In the beginning: Talmage from 1870 to 1900

Mainstreet looking North

Main Street looking North

(Compiled from Juanita Bathurst’s History of Talmage and Helen Dingler’s Past and Present: Towns of Dickinson County.)

Pioneers came to the sparsely settled northwestern Dickinson County area in 1870 and erected crude homes on their claims.

A homesteader, Robert Wilson, asked an Abilene preacher to conduct religious services in his new four-room home and invited his neighbors to the ecclesiastical meetings.

Thomas C. Iliff also came to the area in 1870. He donated land in the southeast corner of his farm in Willowdale Township (Sec. 1-12-1) for the school. Iliff School, District 29, was oftened referred to as Mud Creek School since Mud Creek was nearby.

In January 1873, Iliff was appointed postmaster at Willowdale. It is assumed the mail collection and dispersal point was located in his home or in the W.D. Fulton general store at the northeast corner of present Talmage Road and K-18.

An 1875 Dickinson County map located Willowdale in Buckeye Township, in the southwest corner of Section 6-12-2. (State Board of Agriculture, 4th Annual Report, Page 107.

An early newspaper reported the Mud Creek Methodist Church was founded in 1879 at the Iliff schoolhouse. A parsonage was built on a tract of this man’s land a mile north of the schoolhouse. The pioneers continued to worship in the schoolhouse until a white frame edifice was erected in 1883 on a slope beside the Prairie Dale Cemetery on the north side of the road in Flora Township (Sec. 36-11-1). Prairie Dale Methodist Episcopal Church was the first church in northwestern Dickinson County.

The school, church, and the Fulton’s general store formed the nucleus of the community of Willowdale until the Chicago, Kansas, & Western Railroad (ATSF, now BNSF) was built through here in 1887, when area residents platted the town of Talmage, registered in Dickinson County in January, 1888.

Main St. looking South

Main Street looking South

Talmage, named after a Presbyterian circuit riding preacher Rev. Dewitt Talmage, was the market and supply center for farmers. Families continued to migrate here, and railroad land was available for purchase and government land was obtainable through the Homestead Act of 1862.

Soon after the railroad track was completed, a depot was built. Elmer Carnine and Hoyt Wolfenburger were agents in Talmage during most of the 85 service years of the station, 40 years and 45 years respectively.

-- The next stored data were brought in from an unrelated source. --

DFT results

* ZnCaSi (P63/mmc, hexagonal): anisotropic Eliashberg theory in PBEsol superconducting temperature by anisotropic Eliashberg theory 0.0 K
* CuAu3 (Pm-3m): anisotropic Eliashberg theory in PBEsol superconducting temperature by anisotropic Eliashberg theory 0.0 K
* AlBeCoLi (P4mm, tetragonal): anisotropic Eliashberg theory in PBEsol superconducting temperature by anisotropic Eliashberg theory 0.0 K
* C40 Sn2Hf: anisotropic Eliashberg theory in PBEsol superconducting temperature by anisotropic Eliashberg theory 0.0 K
* MoSi2-type Zr2Pd (I4/mmm): anisotropic Eliashberg theory in PBEsol superconducting temperature by anisotropic Eliashberg theory 0.4 K
* Al2PdRu (Fm-3m, cubic): anisotropic Eliashberg theory in PBEsol superconducting temperature by anisotropic Eliashberg theory 0.0 K
* La3NiPt4 (P-6): anisotropic Eliashberg theory in PBEsol superconducting temperature by anisotropic Eliashberg theory 0.0 K
* Sn3Pt2PdAc3 (P-62m, hexagonal): anisotropic Eliashberg theory in PBEsol superconducting temperature by anisotropic Eliashberg theory 0.0 K
* Cd3SrGe (I4mm, tetragonal): anisotropic Eliashberg theory in PBEsol superconducting temperature by anisotropic Eliashberg theory 0.0 K
* ZrSiS (zirconium silicon sulfide) (R-3m, rhombohedral): anisotropic Eliashberg theory in PBEsol superconducting temperature by anisotropic Eliashberg theory 0.4 K
* beta-tin-type InSb (I-4m2): anisotropic Eliashberg theory in PBEsol superconducting temperature by anisotropic Eliashberg theory 5.3 K [measured: InSb (like A5): superconducting temperature = 4.8 K (metastable, quenched from 170 kbar into liquid N2)]
* AlSrLi2 (Fm-3m, cubic): anisotropic Eliashberg theory in PBEsol superconducting temperature by anisotropic Eliashberg theory 3.3 K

{"compound": "VSn2Se6", "space_group": "P-3m1, trigonal", "method": "rev-vdW-DF2", "cell volume per atom [Å3/atom]": 24}
{"compound": "RuNiGeSi", "space_group": "Pm, monoclinic", "method": "MACE-MPA-0 (machine-learned potential)", "cell volume per atom [Å3/atom]": 14}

Calculated properties

clean (110)-oriented RuAl surface, C atom (bonded to 3 H and Al, and to Ru of the surface; one of 2 alike) of intact adsorbed AlMe3, adsorbed at a surface density of 1.00 × 10¹⁴ per cm² by r²SCAN on r²SCAN+rVV10 geometries -> C Bader charge (ground state) -0.59 e, QTAIM charge of C in the presence of the core hole, including the hole's charge -1.27 e, adsorbate Bader electron gain in the core-hole state (overstates charge transfer) 0.58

When the (11-2) face of triclinic Ni₇PtSi₈ (nickel platinum silicide) [P-1] (ISPIN = 1) is calculated with r²SCAN+rVV10, the work function is 5.22 eV.
We ran DFT-r2SCAN on cubic Mg₄Al₆O₁₃ (magnesium aluminum oxide) [I-43m] and found that its volume is 12.4 Å³ per atom.
We ran the study of a defect (r²SCAN+rVV10, against HSE06's band edges) on an interstitial C atom in monoclinic SbAs₃Te₆ [P2₁/m] and found that its defect's formation energy in mid-gap, under the growth that favours it is 3.37 eV and its interstitial's formation energy in mid-gap, from its element is 3.37 eV.
When orthorhombic Cu₂HgIn₂S₅ (copper mercury indium sulfide) [C222₁] is calculated with HSE06+D3, the net moment is 0.00 μB per atom.
When the (10-110) face of rhombohedral Ti₂Ta₂NbC₅ (titanium tantalum niobium carbide) [R3m] (slab: large) is calculated with RPBE, the adsorption energy of H by RPBE is -0.19 eV, the adsorption energy of Cl by RPBE is -1.23 eV and the adsorption energy of H less that of Cl by RPBE is 1.04 eV.
We ran DFT-r2SCAN on an interstitial He atom in orthorhombic BiInO₄ (bismuth indium oxide) [Cmmm] and found that its binding energy of one added He atom is -1.14 eV, its volume that one added He atom takes up is 1.8 Å³ and its change of the cell's net moment with one He atom added is 0.00 μB.
When monoclinic MoMn₂P₁₂ (molybdenum manganese phosphide) [C2/c] is calculated with the study of doping limits (r²SCAN, against HSE06's band edges), the n-type doping limit below the conduction-band bottom is -1.14 eV and the p-type doping limit above the valence-band top is -0.36 eV.
We ran DFT-r2SCAN on the (20-25) surface of Ca2Al3Ge [R-3m] and found that its work function is 3.26 eV.
We ran HSE06 (on a learned potential's structures, which DFT didn't relax again where its forces were small, with any size correction from that potential's own relaxations, and in HSE06's lattice) on orthorhombic CaMn₂O₄ (calcium manganese oxide) [Pbcm] and found that its migration barrier for interstitial H along the easiest path, by HSE06 is 0.777 eV.
When orthorhombic Sr₄CN₄ [Pnma] is calculated with DFT-r2SCAN, the shear modulus is 21 GPa and the Young's modulus is 55 GPa.
We ran r²SCAN+rVV10 on defect chalcopyrite In₂ZnSe₄ and found that its density is 5.41 g/cm³, its energy above competing phases is -19 meV/atom and its cohesive energy is 3.28 eV/atom. Experiment gives it a density of 5.44 g/cm³ (defect chalcopyrite).
When orthorhombic LiNiCoO₄ (lithium nickel cobalt oxide) [Imma] is calculated with DFT-r2SCAN, the net moment is 0.00 μB per atom.
When monoclinic InSeS [P2₁/c] is calculated with a fit to the RPA's screening (on r²SCAN's bands), the inverse range of the screening is 1.20 Å⁻¹.
We ran RPA on RPBE's orbitals, for r²SCAN's lowest face on cubic intermetallic HoZrAl₄ [F-43m] and found that its surface energy by the RPA is 1.57 J/m².
We ran DFT-HSE06 on HP3-SiS₂ and found that its net moment is 0.00 μB per atom.
When tetragonal HoAgTe₂ (holmium silver telluride) [P-42₁m] is calculated with DFT-r2SCAN, the bulk modulus is 47 GPa.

W.D. Fulton’s general store was moved to the west side of Main Street (Fair Road) in the fledgling village of Talmage. Several years later the store building was destroyed by fire. Fulton built the first grain elevator here. A horse powered treadmill manipulated the elevator’s internal machinery.

John Fulton, a brother of W.D., was appointed postmaster on December 22, 1887, and he served 12 years. Other longtime postmasters were Jacob Minick, 19 years; Laura Field, 8 years; Clare Knerr, 15 years; and Frank Coup, 20 years.

Belle Springs Creamery Co. built a station here in the early 1890s. Farmers brought their cans of milk to the station to be separated, and the cream was sold to the creamery while the farmers returned home with the skimmed milk. Tom Parrish was a longtime manager, and the Talmage Belle Springs station churned butter for sale to local customers.

A second creamery, the Fairmont Cream Station, managed by William Koelling was located on the east side of Main Street for several years.

When William Bowyer arrived in town in 1891, there were only six houses in Talmage. At that early day, Main Street was the east boundary of the town. Bowyer lived in the village until his death and was a blacksmith for many years.